At the center of this maelstrom are a pair of riveting performances that allow the story to maintain a grim fascination, even as it leaves the possibility of sympathy or empathy far behind. Choi’s banal features, which helped make him so perfect as the tormented Everyman in Park Chan-wook’s OldBoy, serve him equally well playing a sociopath for whom murder is as much a routine as eating or breathing. His matter-of-fact maleficence is well-matched with Lee’s driven demeanor; the latter actor, probably most familiar to U.S. audiences as Storm Shadow in G.I. Joe: The Rise of Cobra but also the star of Park’s terrific J.S.A.: Joint Security Area (still that director’s best film—check it out!), makes it easy to comprehend and be chilled by Soo-hyun’s descent into a depravity all his own.

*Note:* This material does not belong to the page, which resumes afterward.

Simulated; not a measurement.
{"formula": "Ca3PuS4", "space_group": "P4/mmm", "property": "orbital make-up of the electronic states", "method": {"name": "r²SCAN, with Löwdin's projections of the states", "program": "our DFT code", "known_error": "In our tests on 61 crystals, our DFT code and VASP agreed within 0.05 eV on a centre and 1 point on a share nine times in ten, but another choice of orbitals often changes a share by 10 to 60% of itself, and typically moves a centre by 0.1 eV, or by 0.3 for an early metal's d and 0.7 for a metal's p."}, "notes": ["Our DFT code projects the states on free atoms' orbitals, made orthogonal by Löwdin's method, and our own script averages over energy, so counts and shares are approximate.", "A shell's centre is the mean energy of the middle 80% of its filled states, over all its element's atoms, and its marks are the means around their 10% and 90% points. Its count includes its share of the bonds, so a formally empty shell has one too.", "Energies are from the Fermi level, and states are counted down to −12 eV, or −17 for Pu 6d and S 3p. A shell may have gaps between its marks, so its centre is a mean and needn't be a level. Weight in a distant band can pull a mark far out, and the centre too.", "In reality the 5f states of Pu are much changed by spin–orbit coupling and by correlation, which are left out, so their figures are only a rough guide.", "Densities of states are of both spins, and are converged to about 5%, except beside narrow peaks and in dips. Those at the Fermi level are averaged over about 0.1 eV, so beside a steep edge they take in its tail.", "The rest of the states lies in shells that aren't named, such as most elements' outer s, or in no orbital, as between the atoms. Most metals' empty p shells aren't projected on, so their neighbours' counts and shares take in part of that weight.", "The empty d shell of Ca is projected on for the shares, and not for the counts.", "The d shells of Ca and Pu are wide enough to take in part of the neighbours' states, so their weight in the filled states and at the Fermi level can be too high.", "The remaining notes are on the crystal's structure and ground state.", "A partly filled 5f shell has several states in r²SCAN, and a calculation can end in one that is up to 0.1 eV per atom above the lowest, with another gap and another ranking of the magnetic orders. In our tests, r²SCAN's volumes for metals with moments on plutonium ran from 6% too small to 10% too large.", "The ground state's moments on plutonium are the spins alone, without the orbital moments that spin–orbit coupling brings. The real moments on plutonium, and their order, may be quite different, and in many such metals they vanish.", "DFT can miss strong correlation in the 5f bands of plutonium, so the real states at the Fermi level may be quite different.", "r²SCAN can give a metal moments that are too large, or that the real one lacks, and can choose the wrong order."], "caution": "The crystal's structure or ground state is in some doubt; see the notes after the results.", "structure": {"cell": {"a": 4.019, "c": 11.453}, "sites": [["Ca", "1a", 0, 0, 0], ["Ca", "2h", 0.5, 0.5, 0.2484], ["Pu", "1b", 0, 0, 0.5], ["S", "1c", 0.5, 0.5, 0], ["S", "1d", 0.5, 0.5, 0.5], ["S", "2g", 0, 0, 0.2482]], "relaxed_in": "r²SCAN", "starting_structure": "a calculated one from the Alexandria database"}, "values": {"filled_shells": {"Pu 6d": {"electrons_per_atom": 2.1, "centre_eV": null, "lower_mark_eV": null, "upper_mark_eV": -0.6}, "Pu 5f": {"electrons_per_atom": 5.6, "centre_eV": -0.75, "lower_mark_eV": -1.9, "upper_mark_eV": -0.3}, "S 3p": {"electrons_per_atom": 5.1, "centre_eV": -4.31, "lower_mark_eV": -5.4, "upper_mark_eV": -3.6}}, "states_at_the_fermi_level_per_eV_per_atom": 0.2, "mean_states_per_eV_per_atom_in_ranges_from_the_fermi_level": {"−1.5 to 0 eV": 0.5, "−0.3 to 0 eV": 0.25, "0 to 0.3 eV": 0.22, "0 to 1.5 eV": 0.36}, "shares_at_the_fermi_level_percent": {"Pu 5f": 71, "Pu 6d": 14, "Ca 3d": 11, "S 3p": 3, "the rest": 2}, "states_at_the_fermi_level_per_eV_per_atom_of_its_element": {"Ca 3d": 0.057, "Pu 6d": 0.22, "Pu 5f": 1.12, "S 3p": 0.012}}, "ground_state": {"method": "r²SCAN", "program": "our DFT code", "energy_above_hull_meV_per_atom": 28, "magnetic_order": "antiferromagnetic"}, "notes_on_the_results": {"notes": ["Part of Pu 6d lies far down, among the s bands, which pull its lower mark down to −14.1 eV, and can pull its centre too, which comes out at −5.51 eV, so neither is given as a value.", "Within 1.5 eV of the Fermi level the density of states, per eV and atom and averaged over about 0.1 eV, is highest (1.19) at −0.45 eV. It stays above half of that from −0.62 to −0.28 eV. Unaveraged, it is under 0.002, as in a gap or a very light band, from about −2.93 to −1.38 eV.", "The remaining notes are on the crystal's structure and ground state.", "Spin–orbit coupling takes the ground state's density of states at the Fermi level from 0.20 to 0.69 per eV per atom. So large a change may come from a sharp peak, and is then unreliable."]}, "run_times": {"this_property": ["Our DFT code, r²SCAN single point with density of states, 2 runs (16 atoms, 243 k-points, 768-point k-mesh for the density of states, spin-polarised): 47 to 51 s each on 16 vCPUs (Intel Xeon).", "Of these, the runs added for the analysis of the shells (methods run: r²SCAN) used 14 vCPU-minutes.", "Of these, the runs added for the analysis of the Fermi level (methods run: r²SCAN) used 13 vCPU-minutes.", "A calculation may also rest on runs that weren't added for it."]}}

The supporting cast, also including Chun Kook-haun as a retired police captain and Soo-hyun’s would-have-been father-in-law, Chun Ho-jin as the current captain and Kim Yoon-seo as Ju-yeon’s sister, fill their bills admirably, though not all of them are around to see the final credits. Kim’s merciless tone and occasional bravura flourishes (one long take inside a car is killer) are complemented by the savagery of the violence he presents; we’re talking Inside levels of gore here, which led the movie to be trimmed for release in its not-typically-censorious homeland (the U.S. version is intact). Makeup FX artist Kwak Tae-yong has created a series of grisly tableaux that even hardened horror fans might not be able to watch without flinching, while those who can tear their minds away from the mayhem may wonder how the two pro/antagonists can take the physical damage they do and still remain standing.

Most quibbles that viewers will have with I Saw the Devil will only come up after they’re done viewing it; while it’s playing out, Kim sustains his grip for pretty much the entire 144 minutes. And while it at first seems obvious who the devil of the title is, by the time the movie’s over, it may well leave you feeling that you’ve actually been watching two.